GDPR probably has little impact on the algorithm if it is aggregating numbers independently of the identity of the person who generated them.
One risk area is using this data combined with other data in a way that has consequences beyond the consents given in the employment contract e.g. if the personalisation creates a ‘remedial’ learning path for individuals this could not be used as evidence to deny someone promotion or as part of a disciplinary procedure.
What next?
First the legal bit! These three impacts on L&D above are general trends and should not be interpreted as legal advice. Please consult with your relevant compliance departments and take your own legal advice specific to your unique situation.
If you’ve not done so already, here are a few points to consider:
- Check there is a comprehensive list of the systems your organisation uses that transfer, store and use learner personal data
- Have a map of the learning architecture showing the data process flows between employees and systems (bearing in mind that some of this may be via third parties).
- Within this learning architecture identify where and when you are a data controller rather than a data processor.
- Have you got the appropriate consents over personal data in place?
- Do you need to gain specific consents as part of one-off projects e.g. photo or video shoots?
- Have you got systems to deal with what happens to data when someone leaves, someone submits Subject Access Request and exercises their right to be forgotten?
- Do your procurement checklists for third party vendors include questions about the safeguards they have in place to ensure that learner data is handled GDPR-compliantly?

» List of tasks
- a) In one or two sentences, explain why GDPR probably has little impact on the algorithm, according to the text on GDPR and learner data.
- b) According to the text on GDPR and learner data, what should the map of the learning architecture show?

» Raw data
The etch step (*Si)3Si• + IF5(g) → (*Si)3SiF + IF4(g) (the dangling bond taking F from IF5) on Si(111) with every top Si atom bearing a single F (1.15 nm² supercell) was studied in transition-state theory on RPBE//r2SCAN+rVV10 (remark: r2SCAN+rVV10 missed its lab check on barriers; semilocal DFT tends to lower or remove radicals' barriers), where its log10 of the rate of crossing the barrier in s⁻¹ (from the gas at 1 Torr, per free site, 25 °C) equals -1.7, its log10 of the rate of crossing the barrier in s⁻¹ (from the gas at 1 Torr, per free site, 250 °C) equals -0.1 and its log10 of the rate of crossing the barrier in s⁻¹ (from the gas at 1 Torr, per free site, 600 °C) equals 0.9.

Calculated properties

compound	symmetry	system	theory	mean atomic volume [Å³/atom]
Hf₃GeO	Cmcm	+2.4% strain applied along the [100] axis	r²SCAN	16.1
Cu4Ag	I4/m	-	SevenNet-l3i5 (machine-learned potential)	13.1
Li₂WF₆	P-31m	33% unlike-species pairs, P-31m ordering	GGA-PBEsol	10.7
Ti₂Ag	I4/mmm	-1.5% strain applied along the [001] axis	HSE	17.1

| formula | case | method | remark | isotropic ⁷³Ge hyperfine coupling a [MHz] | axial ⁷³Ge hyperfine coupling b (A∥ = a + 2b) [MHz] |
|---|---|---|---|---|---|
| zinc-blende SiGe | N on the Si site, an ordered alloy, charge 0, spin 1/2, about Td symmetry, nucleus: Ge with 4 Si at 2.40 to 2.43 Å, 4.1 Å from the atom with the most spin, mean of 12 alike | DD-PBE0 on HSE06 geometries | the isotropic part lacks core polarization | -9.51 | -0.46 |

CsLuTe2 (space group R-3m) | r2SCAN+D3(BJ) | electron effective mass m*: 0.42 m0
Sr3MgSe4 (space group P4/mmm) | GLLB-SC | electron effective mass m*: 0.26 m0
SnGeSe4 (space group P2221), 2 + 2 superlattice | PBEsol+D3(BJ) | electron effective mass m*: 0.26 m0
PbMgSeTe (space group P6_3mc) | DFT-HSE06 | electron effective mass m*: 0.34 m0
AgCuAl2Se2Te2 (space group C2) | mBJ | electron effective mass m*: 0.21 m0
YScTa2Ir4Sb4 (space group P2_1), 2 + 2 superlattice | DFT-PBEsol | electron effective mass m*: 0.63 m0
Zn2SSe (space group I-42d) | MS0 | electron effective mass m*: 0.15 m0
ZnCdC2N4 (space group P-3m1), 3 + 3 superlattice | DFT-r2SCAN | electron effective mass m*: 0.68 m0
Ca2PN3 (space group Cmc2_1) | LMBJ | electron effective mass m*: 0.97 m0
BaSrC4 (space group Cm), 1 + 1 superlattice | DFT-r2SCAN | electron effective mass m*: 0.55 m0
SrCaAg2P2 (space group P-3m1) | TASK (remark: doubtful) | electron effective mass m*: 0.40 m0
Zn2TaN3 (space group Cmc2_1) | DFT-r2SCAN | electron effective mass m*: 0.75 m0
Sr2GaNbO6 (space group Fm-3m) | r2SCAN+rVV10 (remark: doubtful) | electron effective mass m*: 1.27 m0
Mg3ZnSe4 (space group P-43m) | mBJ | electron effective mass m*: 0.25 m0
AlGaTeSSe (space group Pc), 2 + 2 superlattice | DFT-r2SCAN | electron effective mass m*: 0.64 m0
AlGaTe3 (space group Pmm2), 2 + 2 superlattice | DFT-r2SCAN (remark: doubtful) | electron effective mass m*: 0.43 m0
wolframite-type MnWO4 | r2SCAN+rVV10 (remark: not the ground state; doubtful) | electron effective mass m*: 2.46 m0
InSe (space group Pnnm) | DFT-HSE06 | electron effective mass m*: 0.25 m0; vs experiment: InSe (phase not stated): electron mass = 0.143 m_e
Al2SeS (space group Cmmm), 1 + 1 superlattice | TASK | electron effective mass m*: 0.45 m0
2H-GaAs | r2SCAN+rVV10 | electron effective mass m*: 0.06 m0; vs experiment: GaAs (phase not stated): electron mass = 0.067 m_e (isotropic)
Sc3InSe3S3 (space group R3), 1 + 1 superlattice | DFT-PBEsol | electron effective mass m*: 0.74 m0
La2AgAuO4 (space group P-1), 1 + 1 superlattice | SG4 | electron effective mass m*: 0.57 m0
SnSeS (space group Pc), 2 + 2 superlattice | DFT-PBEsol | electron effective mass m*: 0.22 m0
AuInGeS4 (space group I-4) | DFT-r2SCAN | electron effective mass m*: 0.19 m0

» Results for the exercise
- a) GDPR probably has little impact if the algorithm is aggregating numbers independently of the identity of the person who generated them.

- b) The data process flows between employees and systems, bearing in mind that some of this may be via third parties.